Why is this important?

Our survival on a human friendly planet partly depends on trees.

Trees are vital contributors to global decarbonisation, as in the daytime they suck CO2 out of the air and produce Oxygen and vital sugars, which overcompensates for their respiration at night to reverse the process. And there are billions on the planet. Recently it has been discovered that they are extensively connected underground through the fungal mycelium that can transmit information as chemical products, to form a connected network. Trees have always been important to us for our own purposes , in manufacture and food production, and also in providing a calming and refreshing environment in streets, parks and wild places.

So it is all the more appalling that institutional vandals cut them down.

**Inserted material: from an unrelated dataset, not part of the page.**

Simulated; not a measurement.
{"material": "amorphous Hf₄₈Zr₂₈Al₂₄ oxide", "family": "amorphous high-κ oxides", "design": {"base": "Hf", "second": "Al", "second_percent": 24, "third": "Zr", "third_percent": 28, "fourth": null, "fourth_percent": 0, "nitrogen": 0}, "nominal_atomic_percent": {"Al": 8.33, "Hf": 16.67, "O": 65.28, "Zr": 9.72}, "method": "The learned potential PET-MAD-S 1.6 cooled 6 melts of about 101 atoms (starting temperature 4200 to 4500 K) at 93 to 99 K/ps, with its pressure corrected to DFT's, to 45% of their starting temperature, and then to 300 K in a few ps. r²SCAN+rVV10 then relaxed each glass's atoms and volume at 0 K. Springs kept the hot anions from pairing. So fast a quench leaves more disorder than a real glass has, and the composition may really crystallise or unmix. VASP then calculated the cells in r²SCAN+rVV10 at one k-point, without spin. A cell counts as relaxed if no force is over 0.15 eV/Å. A learned potential proposes how the ions follow a strain or a field, and directions in which it slides are pinned. That can leave one cell's modulus a fifth too high. The moduli are Voigt's averages, an upper bound. Neighbours are counted within 1.32 times the cation's usual distance to its three nearest anions, and their means are over the cations. The mean bond length averages each kind of bond's median. The formation energy is from the elements' crystals and molecules, whose runs had their own cutoff and k-meshes, with no correction. The electrons' responses are plain r²SCAN's. The spectrum is of independent electrons on a finer mesh, with the empty bands raised by HSE06's shift. Tauc's line is fitted where α is 30,000 to 200,000 per cm, and no gap is given where it ends well below the cells' lowest transitions. The index is at 633 nm, from ε∞ in a finite field, with that spectrum's dispersion.", "check_against_measurements": {"summary": "Against measurements on dense films and bulk glasses of oxides and oxynitrides, this method's mean error, and its root-mean-square error in a change, were: density 1% low and 5% (45 cases); Young's modulus 18% low and 21% (29 cases); index 1% high and 3% (34 cases); dielectric constant κ 3% low and 37% (76 cases); Tauc gap 13% low and 23% (31 cases, and 1 with no value). Over amorphous materials of all sorts, they were 1% high and 2% for 50 bond lengths, and 1% high and 13% for 53 coordination numbers. No formation energy or thermal conductivity was compared.", "properties": {"density": {"bar": "met", "least_change_taken_as_resolved": "12%"}, "Young's modulus": {"bar": "missed, with an error in a change of 21% (23% among films), against a bar of 11% and 64% for predicting no change", "least_change_taken_as_resolved": "26%"}, "refractive index": {"bar": "missed, with an error in a change of 4.1% among films, against a bar of 3.5% and 19% for predicting no change", "least_change_taken_as_resolved": "7%"}, "dielectric constant κ": {"bar": "missed, with an error in a change of 37% (45% among films), against a bar of 15% and 90% for predicting no change", "least_change_taken_as_resolved": "57%"}, "Tauc gap": {"bar": "missed, with an error in a change of 23%, against a bar of 9% and 39% for predicting no change", "least_change_taken_as_resolved": "26%"}, "mean bond length": {"bar": "missed, with an error in a change of 2.7% among films, against a bar of 2% and 22% for predicting no change", "least_change_taken_as_resolved": "4%"}, "mean coordination number": {"bar": "missed, with an error in a change of 13% (15% among films), against a bar of 10% and 69% for predicting no change", "least_change_taken_as_resolved": "17%"}}}, "density_g_per_cm3": {"mean": 7.085, "standard_error": 0.072, "cells": 6}, "youngs_modulus_gpa": {"mean": 145.166, "standard_error": 4.453, "cells": 6}, "refractive_index": {"mean": 2.043, "standard_error": 0.015, "cells": 4}, "static_dielectric_constant": {"mean": 18.93, "standard_error": 1.088, "cells": 4}, "tauc_gap_ev": {"mean": 5.318, "standard_error": 0.065, "cells": 4}, "mean_coordination": {"mean": 6.062, "standard_error": 0.042, "cells": 6}, "mean_bond_length_angstrom": {"mean": 2.061, "standard_error": 0.005, "cells": 6}, "formation_energy_ev_per_atom": {"mean": -3.596, "standard_error": 0.004, "cells": 6}, "reuss_lower_bound_on_youngs_modulus_gpa": 131.716, "neighbours": {"Al": {"O": {"number": 4.52, "median_distance_angstrom": 1.8}}, "Hf": {"O": {"number": 6.535, "median_distance_angstrom": 2.107}}, "O": {"Al": {"number": 0.572, "median_distance_angstrom": 1.8}, "Hf": {"number": 1.671, "median_distance_angstrom": 2.107}, "Zr": {"number": 0.98, "median_distance_angstrom": 2.134}}, "Zr": {"O": {"number": 6.559, "median_distance_angstrom": 2.134}}}, "spectrum": {"note": "Near and below the gap it includes the defect states that so fast a quench leaves.", "photon_energy_ev": [4.3, 4.8, 5.3, 5.8, 6.3, 6.8, 7.3, 7.8, 8.3], "epsilon_2": [0.0, 0.0, 0.027, 0.303, 1.042, 2.403, 3.582, 4.402, 4.85]}, "notes_on_the_results": {"remarks": ["HSE06's highest filled and lowest empty levels at Γ, which may be a defect's, lie 5.04, 5.05, 5.31, 5.40 eV apart in the cells. It puts the six levels on each side of the gap 1.14 eV further apart, on average, than r²SCAN does.", "Tauc's line is fitted to the cells' mean r²SCAN spectrum of independent electrons, raised by that much, where α is 30,000 to 200,000 cm⁻¹. α first reaches 10,000 cm⁻¹ at 5.50 eV and 100,000 cm⁻¹ at 6.20 eV.", "The cells' own indices are 2.038, 2.085, 2.021, 2.027, and those cells' mean density is 7.074 g/cm³."]}, "run_times": ["melt and quench on the learned potential PET-MAD-S 1.6 (with VASP's single points, to correct its pressure), 6 runs (98 to 103 atoms): 3,127 to 8,820 s each on 4 vCPUs (AMD EPYC, Intel Xeon).", "r²SCAN+rVV10 relaxation in VASP, 6 runs (98 to 103 atoms): 404 to 671 s each on 16 vCPUs (AMD EPYC).", "r²SCAN response to a field in VASP, 4 runs (98 to 103 atoms): 853 to 1,927 s each on 16 vCPUs (AMD EPYC, Intel Xeon).", "r²SCAN+rVV10 force constants in VASP, 4 runs (98 to 103 atoms): 446 to 880 s each on 16 vCPUs (AMD EPYC, Intel Xeon).", "r²SCAN+rVV10 elastic constants in VASP, 6 runs (98 to 103 atoms): 687 to 3,142 s each on 16 vCPUs (AMD EPYC, Intel Xeon).", "HSE06 levels in VASP, 4 runs (98 to 103 atoms): 175 to 270 s each on 16 vCPUs (AMD EPYC, Intel Xeon).", "r²SCAN optical spectrum in VASP, 4 runs (98 to 103 atoms): 400 to 1,060 s each on 16 vCPUs (AMD EPYC, Intel Xeon)."]}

In Sheffield and Plymouth within recently, large areas of mature trees have been destroyed in the city centres. I have visited Plymouth last year and found it very run down and neglected, but the saving feature was Armada Way running down to the centre, a wide boulevard with a central area of urban woodland, grasses and plants left to nature, with large mature trees. The trees have since been destroyed and it is likely the wild area will be filled with rubbish or removed completely for yet more traffic. In both these cities the vandalism was carried out by the Council, against strong popular opinion, and secretively at night to avoid detection. No reasons have been given in either case. This is an appalling misbehaviour of democratic bodies.

Councils do have Tree Protection Orders for certain varieties of trees, to prevent property owners from removing them. They can be over-ruled by planning applications and in public areas they may be ignored by the same councils. As the examples show, councils and their agents seem impervious to the law.

So, there should be legislation by a criminal statute, to ensure the protection of trees, so that trees are given rights appropriate to living beings like animals and persons rather than pieces of property, because their importance seems unappreciated by the uneducated.